The problem with a mean is that it's a single number standing in for a distribution, and latency distributions are not symmetric. Most requests are fast. A few are catastrophic. The mean buries those few in a sea of fast ones, and the few are exactly the requests your users remember. If one request in a hundred takes two seconds and the rest take 20ms, your average is still about 40ms and looks fine, while one user in a hundred is staring at a spinner and deciding you're rubbish.
The fix is to stop looking at the average and look at percentiles. p50 is the median, the typical request. p99 is the line below which 99% of requests fall, which is to say it's the slow tail you can't see otherwise. When I plotted p99 next to the mean, the mean sat flat at 40ms and p99 spiked to nearly two seconds several times an hour. That spike was the whole story. The average had been quietly averaging it away.
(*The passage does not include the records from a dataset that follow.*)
low-density a-InGaZnO4 (ρ = 4.75 g/cm³), In atom (with a share of the trapped electrons; neighbours O at 2.10, 2.14, 2.33 and 2.48 Å; nearest metal Zn at 2.66 Å; 2.98 Å from the defect) at interstitial H (charge -1; as a hydroxyl; nearest metals Zn at 2.5 Å, In at 2.6 Å, Zn at 2.6 Å, In at 3.0 Å and Zn at 3.0 Å) / r2SCAN (remark: not checked against measurements; a learned potential made the glass; it may ionize in a larger cell; metals trap two of the electrons, and in HSE06 such forms are almost never as stable as charge +1; without the cell's charged background, about 0.2 eV higher per unit of positive charge; with the core hole its sign may differ) / initial-state In 1s binding-energy shift (relative to its element's mean in the defect-free film) -0.21 eV / initial-state In 1s binding-energy shift (relative to the same atom without the defect) -0.47 eV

Calculated properties

At the r2SCAN meta-GGA level, Li substituting for Pt in L12 Pt3Ag (Pm-3m) (1 in 24) (remark: doubtful) shows a substitution energy of -0.96 eV.

According to r2SCAN+rVV10, Zr substituting for Fe in ε-FeSi (P213) (1 in 32) (remark: doubtful: it includes the strain energy of another functional's geometry) has a substitution energy of 0.96 eV.

At the r2SCAN meta-GGA level, Al substituting for Co in ScCo2ZnGe2 (P-3m1) (1 in 12) shows a substitution energy of 0.85 eV.

According to SevenNet-l3i5 (machine-learned potential), Si_P (site 5 of 5) in Al6P5Sb (#156) (1 in 15) has a substitution energy of 1.94 eV.

At the GGA-PBEsol level, Cr_Sn in Cu3Au-type Ni3Sn (1 in 8) shows a substitution energy of 1.22 eV.

At the HSE06 hybrid DFT level, W_Zr in magnesium zirconium arsenide MgZr2As2 (#127) (1 in 12) shows a substitution energy of 3.63 eV.

According to r2SCAN meta-GGA, Cu substituting for Ir in Ca3Ir4Si4 (I-42m) (1 in 12) has a substitution energy of 1.36 eV.

At the BEEF-vdW level, In substituting for Hg (site 1 of 3) in CdHgTe2 (Pm) (1 in 6) (remark: doubtful) shows a substitution energy of -0.30 eV.

At the r2SCAN+D3(BJ)-ATM level, Te_Cd in wurtzite CdS (#186) (1 in 24) shows a substitution energy of 3.44 eV.

According to SevenNet-0 (machine-learned potential), Bi_Ta in Ta2Pt3S2Se8 (#2) (1 in 4) (remark: doubtful: it includes the strain energy of another functional's geometry) has a substitution energy of 1.47 eV.

At the PET-MAD-S 1.6 (machine-learned potential) level, Sr substituting for La in LaCuHf2N4 (Cmcm) (1 in 6) shows a substitution energy of 1.21 eV.

At the r2SCAN meta-GGA level, Pt substituting for Al in MgAl2O4 (I41/amd) (1 in 8) shows a substitution energy of 8.45 eV.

DFT results

When PdIrBaO6 in P312 (-2.4% (0001) biaxial strain, out-of-plane dimension fixed) is calculated with DFT-r2SCAN, the average nearest-neighbor distance is 2.002 angstrom, the shortest Pd nearest-neighbour distance is 1.975 angstrom and the longest Pd bond length in the first coordination shell is 1.975 angstrom. When Al3Fe2 in I4/mmm is calculated with LDA+SOC, the density of states within about 0.4 eV of the Fermi energy is 0.936 states/eV per atom and the maximum atom-resolved spin moment is 0.008 Bohr magnetons.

Computed values

| formula | symmetry | method | B0 [GPa] | experiment |
|---|---|---|---|---|
| Mg2SnPBr3 | P4/mmm, No. 123 | MACE-MPA-0 (machine-learned potential) | 35 | - |
| Mn2SbBi | P-6m2, No. 187 | MACE-MPA-0 (machine-learned potential) | 62 | - |
| In2AlGaSb4 | Pm | PET-OMAD-S (machine-learned potential) | 45 | - |
| BeCd4Se2Te3 | Cm, No. 8 | PET-OMAD-S (machine-learned potential) | 47 | - |
| Sr4AlTaO8 | C2/m | SevenNet-0 (machine-learned potential) | 120 | - |
| Au4O3S3 | C2 | DFT (LDA) | 82 | - |
| TiNbRu4Al2 | R-3m, No. 166 | PET-OMat-S (machine-learned potential) | 213 | - |
| WGeSi | I4mm, No. 107 | DFT-PBE | 196 | - |
| Na4SbVAs4 | I222, No. 23 | DFT-PBE | 26 | - |
| sulfur | Pm-3m, No. 221 | PBE+D3(BJ) | 91 | S (orthorhombic, Fddd): bulk modulus = 7.7 GPa |
| In2Ga2SSe3 | P3m1 | SevenNet-l3i5+D3(BJ) (machine-learned potential) | 32 | - |
| ordered Cs0.25Rb0.75Cl0.5Br0.5 | I4/mmm, No. 139 | PET-OMAD-S (machine-learned potential) | 14 | - |
| ordered Mg0.25Cd0.5Zn0.25Te0.25S0.75 | P1, No. 1 | PET-OMat-S (machine-learned potential) | 50 | - |
| copper | - | DFT (r2SCAN) | 163 | bulk modulus = 138 GPa (293 K) |
| TiSiO4 | F-43m | DFT-PBEsol | 117 | - |
| ordered Al0.25In0.75Sb0.75As0.25 | R3m, No. 160 | DFT-PBEsol | 47 | - |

Simulation summary

Within rev-vdW-DF2, WMoSe2Te2 (P3m1, no. 156) is found to have a calculated largest E_g near the Fermi energy of 0.691 eV and a calculated E_LUMO − E_HOMO of 0.691 eV.
A neutral Si-on-Ge antisite (next to 1 Ge and 3 Si) in Ge3Si5 (Cmm2) (32-atom cell) was studied in PBE0@PBE, where its calculated largest E_g near the Fermi energy equals 1.533 eV and its calculated E_LUMO − E_HOMO equals 1.533 eV.
A Zn dopant on a Cd site in orthorhombic Cd2SnO4 (substitution level 1/8) was studied in PBE+D3, where its calculated largest E_g near the Fermi energy equals 0.577 eV and its calculated E_LUMO − E_HOMO equals 0.577 eV.
Cl substituting for Se in Cd4S2TeSe (Pmm2) (1 in 4) was studied in r²SCAN, where its calculated largest E_g near the Fermi energy equals 0.722 eV and its calculated E_LUMO − E_HOMO equals 0.000 eV.
Within PBEsol, Mg substituting for In in In2Ge2O7 (Fd-3m) (1 in 8) is found to have a calculated largest E_g near the Fermi energy of 1.190 eV and a calculated E_LUMO − E_HOMO of 0.000 eV. As measured, undoped In2Ge2O7 (C2/m) has a band gap of 4.43 eV.
A neutral Mg-on-Cd antisite defect (site 3 of 4) in ordered Mg0.2Cd0.8Se (Cm, no. 8) (simulation box of 30 atoms) was studied in HSE06@PBE, where its calculated largest E_g near the Fermi energy equals 1.634 eV and its calculated E_LUMO − E_HOMO equals 1.634 eV.
rhombohedral FeF3 was studied in HSE03 (remark: not the ground state), where its calculated largest E_g near the Fermi energy equals 3.559 eV.
Within HSE06, a C dopant on a N site (site 2 of 6) in ordered Sc0.5Al0.5N (P3m1, no. 156) (substitution level 1/18) is found to have a calculated largest E_g near the Fermi energy of 2.203 eV, a calculated E_LUMO − E_HOMO of 0.000 eV, a total magnetization of the cell of 1 Bohr magnetons and a max. atomic spin moment m_s of 0.399 Bohr magnetons.
A Ga dopant on a Sn site (site 1 of 3) in SnC (P63mc, no. 186) (doped with 16.7% gallium) was studied in PBEsol, where its calculated largest E_g near the Fermi energy equals 1.097 eV and its calculated E_LUMO − E_HOMO equals 0.000 eV.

There's a subtler trap I walked straight into next. Once you have percentiles, you start wanting to aggregate them, roll up p99 across several instances, or across a longer window. You cannot average percentiles. The mean of three instances' p99 values is not the p99 of the combined traffic, and it can be wildly wrong. A p99 of 100ms on a box doing ten requests a second and a p99 of 100ms on a box doing ten thousand are not the same evidence, and averaging them throws away exactly the weighting that matters.
The right way is to aggregate the underlying distribution and compute the percentile once, at the end, over everything. In practice that means histograms. Prometheus' histogram metrics store request counts in latency buckets, and histogram_quantile computes the percentile across whatever set of series you've summed. You sum the buckets first, then take the quantile. The buckets are an approximation, the boundaries matter, but it composes correctly, which the percentiles themselves do not.
A couple of things fell out of this that I now do reflexively. I never put a bare average latency on a dashboard any more; it goes next to p50, p90 and p99 or it doesn't go up at all. And when something is slow, I look at p99 first, because the average will tell me everything is fine right up until I've lost the user.
The mean isn't useless. It's just answering a different question than the one your users are asking. They don't experience your average. They experience their request, and some of them are living in the tail.